Saturday, May 12, 2012

So Many Relationships

Has anyone noticed that there's an awful lot of All-But-One-Privilege going around?

For those who aren't already familiar, All-But-One-Privilege (ABOP, for short) is the condition in which you are a member of all of your culture's privileged groups except for one.  An awful lot of groups fighting against a specific oppression, at least in the US, are founded by ABOPs, and there's probably a good reason for that: if you're only oppressed in one specific way, then you have enough avenues for expression and opportunities for networking provided by your other privileges to organize and get your message out.  In fact, it's probably necessary.  But it can become a problem when the privilege you lack is the only one you see.

The canonical example is the white, heterosexual, monogamous, middle-to-upper-middle-class women who were most of the second-wave feminists.  Their work was powerful and important and I (and all modern USian women) owe them an enormous debt - but their record on reacting to other ways the kyriarchy oppresses people was mixed at best and shamefully bad at worst.  They did, eventually, grow to accept white, monogamous, middle-to-upper-middle-class lesbians, but it took too long.  While they incorporated academic class critique easily, often this faltered in practice, with working-class and poverty-class women failing to hear their voices and choices represented in the movement.  And their near-total failure to incorporate black, Native American, or Latina perspectives is still one of the great failings of feminism, even here on the third wave.  We're getting better, but it's been fifty years and there are still some massive lessons not fully learned.

Another example, a more successful one in some ways, is the gay movement.  This was all about white, male, cis, middle-to-upper-middle-class white homosexuals when it first started, and largely stayed that way, with a few bones thrown to lesbians (if they were Kinsey 6es) and an acceptance of certain forms of genderqueerness (and outright hostility to others), until the '80s.  In the reaction to HIV and AIDS, several things changed, oddly quickly from my point of view: suddenly the lesbians were full members, possibly because they stepped up and volunteered at a time when a number of the previous volunteers were no longer able to, and the movement went positively schizophrenic about its nonstandard sexual minorities.  The public face of the movement split into those who were adamant about being as "normal" as possible - lily-white, cis, monogamous, vanilla - and those who were in-your-face about their queerness - more racially diverse, campily genderqueer, everything from polyfidelitous to promiscuous, more accepting of bisexuality and pansexuality, and proudly displaying all kinds of kink.  As better treatments for AIDS became available, these two groups drifted back together, and the "we're just like you only gay" types seemed to at least internalize the increased diversity message, even if they still seem embarrassed about the camp drag and the leathermen/leatherdykes.  It's still not perfect - especially if you're bi/pan or a transperson who is serious about transitioning and not interested in playing with gender - but it's better than it used to be.  In some ways, intersectionality is making more inroads in the QUILTBAG movement than the feminist one, and that's sad.

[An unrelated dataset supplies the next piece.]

First-principles data

| crystal | space group | case | method | γ_surf [J/m²] |
|---|---|---|---|---|
| MnNi6Ge | Fm-3m | (111) surface | DFT-r2SCAN | 1.89 |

The USian atheist movement seems to be hitting this particular wall these days.  It's largely a movement of white, heterosexual, well-educated, middle-to-upper-middle-class men.  The only privilege they lack is religious privilege.  Now, this is serious - the culture is still very hostile to non-Christians in general and atheists in particular.  I don't mean to downplay it; in fact, as a member of a non-Christian religion, I get a lot of the same blowback, and it can be very painful.  But the combination of Elevatorgate and the reactions several nonwhite, queer, trans, and disabled bloggers have gotten from the 'establishment' among the American Atheists have also made it very, very clear that racial, ethnic, gender, and sexual privilege are alive and well - and probably cutting down on the number of people willing to be out-and-proud atheists.  The Occupy movement, similarly, is united by their lack of economic privilege - and showing deep signs of failure to recognize other types, although again, some individual Occupy groups are doing much better than others.

I don't have a solution.  The outspoken presence of multiply-oppressed people in a group clearly helps, and it helps the most if they are well-spoken and can point out unfair treatment concisely and immediately, but it's not a panacea (otherwise bell hooks would have been sufficient to solve the racism problem in feminism).  A general commitment by the group as a whole to not be dicks to each other also helps, but theoretically all minority religious groups have that already, and look how that's turned out so far.  I think movements need ABOPs to get mainstream traction - poor, trans lesbians of color in polyamorous D/s relationships are more likely to get published in the Enquirer than the New Yorker or an academic journal.  Can we call on Spider-Man to help us - "With great privilege comes great responsibility"?  I don't know, but maybe it's a start.